Let us have a compact convex set $A\in \mathbb{R}^d$. Then $\delta A$ should be a $(d-1)$-dimensional rectifiable set.
I don't seem to be able to show that it can be covered by a countable union of $(d-1)$-rectifiable sets (that is sets that are images of lipschitz functions) and a zero measure set. I suspect that in this case, only one lipschitz function should actually be enough (at least in the case of $d=2$, where the boundary is a closed curve) but I have no idea how to find one (or show that there has to be one) in this generality. Is there perhaps any theorem that says that a boundary of a closed convex set in $\mathbb{R}^d$ is an image of a lipschitz function $f: \mathbb{R}^{d-1} \rightarrow \mathbb{R}^d$ (plus perhaps a zero-measure set) ?
Also I am not sure how to show that $\mathcal{H}^{d-1}(\delta A)< \infty$, but I suspect it will be clearer once I have an idea about the structure - that is the lipschitz functions whose images cover $\delta A$.
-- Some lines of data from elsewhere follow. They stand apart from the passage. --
In2HgCu2Se3S2 (No. 8) was studied in PBEsol, where its atomic volume equals 23.5 Å^3/atom.
MgK2I4 (No. 139) was studied in r2SCAN, where its mean clamped-ion dielectric constant equals 3.131, its zero-frequency electronic refractive index (directional average) equals 1.769 and its refractive index difference ne − no equals -0.026.
Within r2SCAN, SnZn2Te2Se2 (No. 3) (remark: without LO-TO splitting) is found to have a highest-frequency Γ mode without LO–TO splitting of 215 cm⁻¹.
Within PET-OMat-S (machine-learned potential), Al3Ga2PSb4 (No. 160) is found to have a ΔEf of -0.19 eV/atom.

DFT results

Q: What does PBE+D3(BJ) give for MoWReS6 (molybdenum tungsten rhenium sulfide) (space group Cm)?
A: The mean distance from Mo to its 6 nearest neighbours is 2.406 Å and the mean distance from W to its 6 nearest neighbours is 2.409 Å.

Task: estimate the r²SCAN result for MoW2O9 (molybdenum tungsten oxide) (space group Cmmm).
Answer: mean distance from Mo to its 6 nearest neighbours 1.898 Å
With HSE, we obtain for the B-Co pair (B_Si–Co_i) in diamond cubic elemental silicon (Fd-3m) (charge 0, spin 1, about C3v symmetry, nucleus: Si with 1 B at 2.09 Å and 3 Si at 2.39 Å, 4.26 Å from the atom with the most spin) (remark: the isotropic part lacks core polarization) a weakest principal silicon-29 hyperfine coupling of 3.86 MHz, an intermediate-magnitude principal value of the ²⁹Si hyperfine tensor of 4.42 MHz and a ²⁹Si A-tensor eigenvalue of greatest magnitude of 4.42 MHz.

Simulation summary

a cubic Tl2TeCl6(111) slab [No. 225] was studied in r2SCAN+rVV10, where its VBM depth below vacuum (semi-local functional) equals 6.62 eV and its E_vac − E_CBM (semilocal DFT) equals 4.04 eV.
monoclinic NiPd3Cu2In2 [No. 12] was studied in r2SCAN, where its atomic volume equals 14.7 A^3/atom.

It is obvious that $\delta A$ is $\mathcal{H}^{d-1}$-measurable. It is also clear to me, that without it being both convex and bounded, you can find a counterexample that has an infinite $\mathcal{H}^{d-1}$ measure. I am not sure why assume that $A$ is closed, as a $clo(A)$ of a bounded convex set is also going to be bounded and convex and their boundaries are obviously identical. Does it not suffice to say that $A$ is convex and bounded?
Thanks for your answers.
Also, am I missing something or is the assumption of closedness really redundant?
– Trademark Feb 22 '13 at 19:15If you use the sphere then you first have to go from $\mathbb{R}^{(d-1)}$ to the sphere and then to the convex set. You need the whole sphere to cover the convex body, but how do you go from a bounded set in $\mathbb{R}^{(d-1)}$ to the sphere such that the resulting map is a contraction?
– MrOperator Sep 12 '14 at 18:25